A 100 MB .blend file? Sounds quite heavy - how many polygons are we talking here?
And do these 100 MB include the textures? Here’s a fun fact about texture maps: An image has to be uncompressed in memory to make use of its actual (pixel) content. While a JPEG on disk may be 100kB in size, at only 2048 x 2048 pixels it would already consume 12 MB when uncompressed in memory. Since dealing with images in most programs means “unfragmented memory blocks”, it’s not sufficient to just have 12MB free, it needs to be “in one piece”. Now, how far do you think will your meagre 4 GB RAM take you? And as soon as RAM is depleted, that can mean heavy swapping from and to disk with again desastrous effects on performance.
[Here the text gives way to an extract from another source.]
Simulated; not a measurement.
{"step": "SiF3* → SiF2* + F*", "face": "Ir(211)", "about": "Part of a network of reactions for the thermal atomic layer deposition of Ir on itself. The slab was cut from the crystal at rev-vdW-DF2's lattice (a = 3.859 Å), and is 8.5 Å thick, with its lowest 50% of atoms held. It has (111) terraces three atoms wide, between (100) steps. In rev-vdW-DF2's tests of this slab with Cl, CO and an adatom, a finer k-mesh than the energies' moved an energy of adsorption by up to 0.008 eV (0.4%), a wider cell (where the site was the same) by 0.009 eV (0.5%), and more held layers by 0.02 eV (1.2%), where the percentages are of those energies' mean size.", "method": "Plane-wave PAW DFT in our DFT code. rev-vdW-DF2 made the structures and vibrations, from starts that learned potentials proposed, and r²SCAN+rVV10, optB88-vdW and RPBE are single points on those structures. optB88-vdW is close kin to rev-vdW-DF2, so their agreement shows little, and RPBE has no dispersion, so it binds large fragments too weakly. A star marks what is adsorbed. Each fragment is alone in its cell on a clean face, where a film that grows is crowded and rough. Energies are electronic, with no zero-point energy unless they say so. The slab is Ir72, with its lowest 36 atoms held, in a cell of 1.09 nm² by 25 Å, with a dipole correction. Its k-mesh is 2×2 shifted for structures and 3×3 shifted for energies, which are extrapolated from a Gaussian smearing of 0.2 eV. Each energy had a search for lower electronic states. rev-vdW-DF2's also tested for a magnet, and the other methods have spin only where it found one. Reactants and products are each at their lowest found, and apart, from runs that aren't among those timed here. Atoms count as bonded within 1.22 times the sum of their covalent radii plus 0.1 Å, and hollows of different stacking aren't told apart.", "search": "The learned potential PET-MAD began 18 scans and 40 guesses with the bonds half made, and refined the lowest, which it also tried at 24 other places. Another learned potential climbed from 32 copies of the lowest tops. DFT tried 4 of the lowest paths, and a lower one may exist. Moves between sites and conformers are taken to be faster than the step. One calculator jumped between all these structures, which is the likely cause of any warning on its trajectory's energy.", "known_errors": ["Against 15 barriers of small molecules on Ru, Rh, Ir and NiAl, derived from measurements (three are those of functionals that match molecular beams, one of them RPBE), the mean absolute error was 0.41 eV (46% of the mean size) in rev-vdW-DF2, 0.50 (55%) in r²SCAN+rVV10, 0.35 (39%) in optB88-vdW and 0.16 (18%) in RPBE. On average rev-vdW-DF2 put the 7 from the gas 0.56 eV (77%) too low, the 5 splittings on the surface 0.29 eV (31%) too low and the 3 recombinations 0.28 eV (22%) too high. In rev-vdW-DF2, 29 differences between them of over 0.2 eV (0.87 on average) were 58% off, and 86% had the right sign. So rev-vdW-DF2 missed our pass mark (0.2 eV and 25%, with differences under 50% off and 85% right in sign). RPBE met it. Trends between faces are barely tested. No measured case had a halogen, a precursor or a large ligand, or was on Mo or a silicide.", "A random 162 steps were searched again on PET-MAD alone, about three times as hard and from another seed. In rev-vdW-DF2 its top was over 0.1 eV lower (about 14% of a typical barrier) in 24, and that much higher in 11. Only 10 of the lower ones were converged saddles that lead to the products, and those were at most 0.5 eV lower.", "As a test of the program alone, VASP made r²SCAN+rVV10 single points on the same structures for 83 steps of smaller fragments without spin. Its barriers differed from our DFT code's by a mean 0.003 eV (0.5% of their mean size), and by at most 0.01."], "outcome": "The top is a saddle that was converged on DFT's forces, with a negative curvature along its mode. DFT relaxations from its two sides gave the structures before and after it.", "top_above_the_reactants_eV": {"rev-vdW-DF2": 1.0, "r²SCAN+rVV10": 0.97, "optB88-vdW": 1.06, "RPBE": 1.26, "range": "0.29 eV, 27% of their mean size (0.09 eV without RPBE)"}, "reaction_energy_eV": {"rev-vdW-DF2": 0.42, "r²SCAN+rVV10": 0.38, "optB88-vdW": 0.47, "RPBE": 0.51, "range": "0.13 eV, 29% of their mean size (0.09 eV without RPBE)", "signs": "agree"}, "rates": {"about": "By transition-state theory, at kT/h over the highest in free energy of the top and the two sides, with no tunnelling, diffusion or count of equivalent paths. Where two fragments meet, a constant is per site, and is to be multiplied by both coverages. The adsorbate's atoms vibrate harmonically on a rigid slab, with imaginary modes and those under 50 cm⁻¹ raised to that, which understates the entropy of what is loosely bound.", "°C": [200, 300, 400], "forward": {"rev-vdW-DF2_zero_point_change_to_the_top_eV": -0.03, "rev-vdW-DF2_prefactor_over_the_top_at_300_°C_per_s": "1.3e+12", "log10_rate_constant_per_s": {"rev-vdW-DF2": [1.7, 3.6, 4.9], "r²SCAN+rVV10": [2.1, 3.8, 5.1], "optB88-vdW": [1.1, 3.0, 4.4], "RPBE": [-1.1, 1.3, 2.9], "range": [3.2, 2.5, 2.2], "range_without_RPBE": [1.0, 0.8, 0.7]}}, "backward": {"rev-vdW-DF2_zero_point_change_to_the_top_eV": 0.0, "rev-vdW-DF2_prefactor_over_the_top_at_300_°C_per_s": "1.8e+12", "log10_rate_constant_per_s": {"rev-vdW-DF2": [6.1, 7.2, 7.9], "r²SCAN+rVV10": [6.0, 7.1, 7.9], "optB88-vdW": [6.0, 7.1, 7.8], "RPBE": [4.3, 5.7, 6.6], "range": [1.8, 1.5, 1.3], "range_without_RPBE": [0.1, 0.1, 0.1]}}}, "in_rev-vdW-DF2": {"apart": {"SiF3*": "Si to 1 Ir", "F*": "F to 2 Ir", "SiF2*": "Si to 2 Ir"}, "along_the_path": {"before": {"eV_against_the_top_on_the_structures_mesh": -0.56, "parting_F1–Si2_Å": 1.64, "bonded": "Si to 2 Ir"}, "top": {"eV_against_the_top_on_the_structures_mesh": 0.0, "parting_F1–Si2_Å": 2.42, "bonded": "F to 1 Ir; Si to 2 Ir"}, "after": {"eV_against_the_top_on_the_structures_mesh": -0.05, "parting_F1–Si2_Å": 3.18, "bonded": "F to 1 Ir; Si to 2 Ir"}}, "at_the_top": {"bonds_to_the_slab_Å": {"F1–Ir(s)": [1.98], "Si2–Ir(s)": [2.38, 2.39]}, "own_bonds_Å": {"Si2–F3": 1.6, "Si2–F4": 1.6}, "bader_charge_e": 0.13, "bader_charges_e": {"F1": -0.6, "Si2": 2.43, "F3": -0.85, "F4": -0.84}, "work_function_eV": {"clean": 5.53, "with_it": 6.01}, "d_band_centre_of_the_bonded_atoms_when_clean_eV": -2.13, "largest_move_of_a_slab_atom_Å": 0.15, "wavenumbers_cm-1": "134i 60 86 138 166 197 209 246 357 494 811 867", "structure_Å": "F1 0.00 0.00 1.83; Si2 0.78 2.13 0.99; F3 -0.50 2.54 1.87; F4 1.94 1.84 2.06; Ir(s) -0.58 -0.65 0.06; Ir(s) 0.89 1.17 -1.20; Ir(s) 1.26 3.80 -0.64"}}, "run_times": ["a search for a fragment's poses with the learned potential PET-MAD (76 atoms): 353 s on 16 vCPUs (Intel Xeon).", "a search for a step's saddles with the learned potential PET-MAD (76 atoms): 1,103 s on 16 vCPUs (AMD EPYC).", "rev-vdW-DF2 search for a saddle and its ends in our DFT code, with the learned potential PET-MAD choosing the steps, 2 runs (76 atoms): 434 to 836 s each on 16 vCPUs (AMD EPYC).", "rev-vdW-DF2 relaxation of a slab in our DFT code (72 atoms): 37 s on 16 vCPUs (AMD EPYC).", "rev-vdW-DF2 single point on a slab in our DFT code, with a search for lower electronic states, 3 runs (72 to 76 atoms): 23 to 476 s each on 16 vCPUs (AMD EPYC).", "r²SCAN+rVV10 single point on a slab in our DFT code, with a search for lower electronic states, 2 runs (72 to 76 atoms): 120 to 214 s each on 16 vCPUs (AMD EPYC).", "optB88-vdW single point on a slab in our DFT code, with a search for lower electronic states, 2 runs (72 to 76 atoms): 48 to 76 s each on 16 vCPUs (AMD EPYC, Intel Xeon).", "RPBE single point on a slab in our DFT code, with a search for lower electronic states, 2 runs (72 to 76 atoms): 37 to 38 s each on 16 vCPUs (AMD EPYC).", "searches for saddles and their ends with a learned potential, and not DFT (76 atoms): 25 s on one shared H100.", "rev-vdW-DF2 force constants of an adsorbate by finite differences in our DFT code (76 atoms): 695 s on 16 vCPUs (Intel Xeon)."]}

This is not about having to use super computers for your work, but about having reasonable expectations about what your (very limited) hardware can provide.

Bawe, the minimum spec is the minimum hardware expected to run Blender to any extent regardless of performance. Also, keep in mind the Macbook Air was not designed with 3d rendering in mind, and so performance will be greatly limited no matter what software is used.

If you insist on using that Macbook Air for Blender, my advice to you would be to optimize your scene. For example, lower the subsurf, use fewer samples, fake your caustics, just stuff of that nature.

If you want to go for highly complex scenes, I would actually recommend getting a gaming laptop (you said you needed mobility). You trade off the weight, but with current quad core laptop processors and Nvidia GPUs, you should render many, many times faster than the Macbook air. In fact, I believe MSI has a laptop with an i7 and a GTX 780M, topped off with a Retina display (mac terminology ftw). Hard to get much better than that in a laptop.

Or my final idea, you can lower the scene resolution on the laptop for your test renders, but when you wish to perform your final high res render, upload your project to a server farm like Renderstreet, and your scene will be rendered on their servers for a small fee.

Minimum hardware requirements = minimum performance result. Why is that hard for you to understand?

If you want fast renders, get a machine suited for the job. Just because something meets the miminum requirements doesn’t mean you should expect the best performance from it. How many studios do you think use Macbook Airs for rendering?

And this fantasy you have about an instant render preview that shows you what the render will look like without rendering…how do you expect that to work exactly? If you could see what your render will look like without rendering, what would be the point of rendering? You go find a program that does full raytracing in an instant preview without rendering and come back and tell us all about it. We’ll be waiting.